While the latest report by the Intergovernmental Panel on Climate Change will come as no surprise to the citizens of Small Island Developing States who have been living with increasingly severe impacts of climate change for years, it does underscore the need for urgent action from the international community to keep them from spinning beyond control.
Many of the impacts highlighted in the summary of the latest climate science, such as intensifying storms and droughts, sea level rise, and ocean acidification, are of particular concern to SIDS. Just in the past year, our members across the world have witnessed record tides, typhoons, water shortages, coral bleaching, and other impacts.
The situation is bad, and getting worse, but the analysis also makes it clear that urgent action can allow islands to adapt to impacts that are now impossible to avoid and avert impacts the ones that become impossible to adapt to.

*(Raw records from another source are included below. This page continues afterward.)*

# ML estimates (not calculations)

an ML model of a dielectric-dependent hybrid + spin-orbit coupling run on NaSbO3–LaAl0.75Y0.25O3 heterointerface, strained to LSAT (001) (remark: this method failed a lab check) finished: hole barrier from the first layer into the second = -0.9 eV
an ML model of a dielectric-dependent hybrid + spin-orbit coupling run on SrSn0.25Ti0.75O3/LaGa0.5Y0.5O3 on KTa0.5Nb0.5O3(001) (remark: this method failed a lab check) finished: hole barrier from the first layer into the second = 0.1 eV
an ML model of a dielectric-dependent hybrid + spin-orbit coupling run on β-Al1.25Ga0.75O3–β-Al0.5In0.5GaO3 heterointerface, strained to β-Al1.5In0.25Ga0.25O3 (001) (remark: this method failed a lab check) finished: hole barrier from the first layer into the second = -0.5 eV
an ML model of a dielectric-dependent hybrid + spin-orbit coupling run on Ba0.5Pb0.5TiO3–KTaO3 heterointerface, strained to KTaO3 (001) (remark: this method failed a lab check) finished: hole barrier from the first layer into the second = 0.9 eV
an ML model of a dielectric-dependent hybrid + spin-orbit coupling run on β-Al0.5In0.5GaO3/β-Al1.25Ga0.75O3 on β-Al0.75Ga1.25O3(001) (remark: this method failed a lab check) finished: hole barrier from the first layer into the second = 0.5 eV
an ML model of a dielectric-dependent hybrid + spin-orbit coupling run on β-In0.5Ga1.5O3–β-Al0.25In0.25Ga1.5O3 heterointerface, strained to β-Ga2O3 (001) (remark: this method failed a lab check) finished: hole barrier from the first layer into the second = 0.1 eV
an ML model of a dielectric-dependent hybrid + spin-orbit coupling run on Sr0.5Pb0.5Zr0.5Sn0.5O3/Sr0.5Pb0.5HfO3 on SrTiO3(001) (remark: this method failed a lab check) finished: hole barrier from the first layer into the second = -0.1 eV
an ML model of a dielectric-dependent hybrid + spin-orbit coupling run on β-Ga2O3–β-Al0.25In0.5Ga1.25O3 heterointerface, strained to β-Al0.25In0.5Ga1.25O3 (010) (remark: this method failed a lab check) finished: hole barrier from the first layer into the second = -0.1 eV
an ML model of a dielectric-dependent hybrid + spin-orbit coupling run on LaAl0.25Y0.75O3–PbHfO3 heterointerface, strained to KTaO3 (001) (remark: this method failed a lab check) finished: hole barrier from the first layer into the second = -0.7 eV
an ML model of a dielectric-dependent hybrid + spin-orbit coupling run on CaZr0.5Sn0.5O3–AgTa0.25Sb0.75O3 heterointerface, strained to BaSnO3 (001) (remark: this method failed a lab check) finished: hole barrier from the first layer into the second = -1.0 eV
an ML model of a dielectric-dependent hybrid + spin-orbit coupling run on CaHfO3–Ba0.5Pb0.5SnO3 heterointerface, strained to BaSnO3 (001) (remark: this method failed a lab check) finished: hole barrier from the first layer into the second = -0.3 eV
an ML model of a dielectric-dependent hybrid + spin-orbit coupling run on CaSnO3–PbZr0.75Hf0.25O3 heterointerface, strained to SrTiO3 (001) (remark: this method failed a lab check) finished: hole barrier from the first layer into the second = -1.6 eV
an ML model of a dielectric-dependent hybrid + spin-orbit coupling run on BiAl0.75Sc0.25O3/Ba0.5Sr0.5TiO3 on LaAlO3(001) (remark: this method failed a lab check) finished: hole barrier from the first layer into the second = 0.8 eV
an ML model of a dielectric-dependent hybrid + spin-orbit coupling run on SrSnO3–BaHf0.75Sn0.25O3 heterointerface, strained to KNbO3 (001) (remark: this method failed a lab check) finished: hole barrier from the first layer into the second = -0.3 eV
an ML model of a dielectric-dependent hybrid + spin-orbit coupling run on β-Al1.25Ga0.75O3–β-Al0.5In0.25Ga1.25O3 heterointerface, strained to β-Al1.25Ga0.75O3 (001) (remark: this method failed a lab check) finished: hole barrier from the first layer into the second = -0.3 eV
an ML model of a dielectric-dependent hybrid + spin-orbit coupling run on β-Al1.25In0.25Ga0.5O3–β-Al0.5Ga1.5O3 heterointerface, strained to β-AlGaO3 (−201) (remark: this method failed a lab check) finished: hole barrier from the first layer into the second = 0.0 eV
an ML model of a dielectric-dependent hybrid + spin-orbit coupling run on BaHf0.5Ti0.5O3–Ba0.5Sr0.5Zr0.5Sn0.5O3 heterointerface, strained to BiIn0.75Lu0.25O3 (001) (remark: this method failed a lab check) finished: hole barrier from the first layer into the second = 0.5 eV
an ML model of a dielectric-dependent hybrid + spin-orbit coupling run on Ba0.5Pb0.5SnO3–BaSnO3 heterointerface, strained to SrTiO3 (001) (remark: this method failed a lab check) finished: hole barrier from the first layer into the second = 0.8 eV
an ML model of a dielectric-dependent hybrid + spin-orbit coupling run on K0.5Ag0.5TaO3–LaScO3 heterointerface, strained to LaInO3 (001) (remark: this method failed a lab check) finished: hole barrier from the first layer into the second = 0.3 eV
an ML model of a dielectric-dependent hybrid + spin-orbit coupling run on β-In0.5Ga1.5O3–β-Al1.25Ga0.75O3 heterointerface, strained to β-AlIn0.5Ga0.5O3 (001) (remark: this method failed a lab check) finished: hole barrier from the first layer into the second = 0.3 eV
an ML model of a dielectric-dependent hybrid + spin-orbit coupling run on PbZrO3/KTaO3 on BaHf0.75Sn0.25O3(001) (remark: this method failed a lab check) finished: hole barrier from the first layer into the second = 0.6 eV
an ML model of a dielectric-dependent hybrid + spin-orbit coupling run on Na0.5Ag0.5NbO3–SrZr0.5Hf0.5O3 heterointerface, strained to PrScO3 (001) (remark: this method failed a lab check) finished: hole barrier from the first layer into the second = 1.1 eV
an ML model of a dielectric-dependent hybrid + spin-orbit coupling run on SrZr0.5Sn0.5O3–Ba0.5Pb0.5ZrO3 heterointerface, strained to Ba0.5Ca0.5SnO3 (001) (remark: this method failed a lab check) finished: hole barrier from the first layer into the second = -1.2 eV
an ML model of a dielectric-dependent hybrid + spin-orbit coupling run on KNbO3/LaAl0.75Y0.25O3 on LaAlO3(001) (remark: this method failed a lab check) finished: hole barrier from the first layer into the second = -0.1 eV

We know that rapidly lowering emissions is well within reach — renewable energy, energy efficiency, and other existing technologies and policies have been proven to deliver big cuts in the short term, not to mention sustainable development benefits — the hard part is ensuring that we deploy them as quickly and as widely as possible.
That’s why we have engaged fully in a new line of discussions (under Workstream 2) at the UN climate talks where countries identify their specific obstacles to implementation, as well as ways to overcome them in the short time we have remaining to act.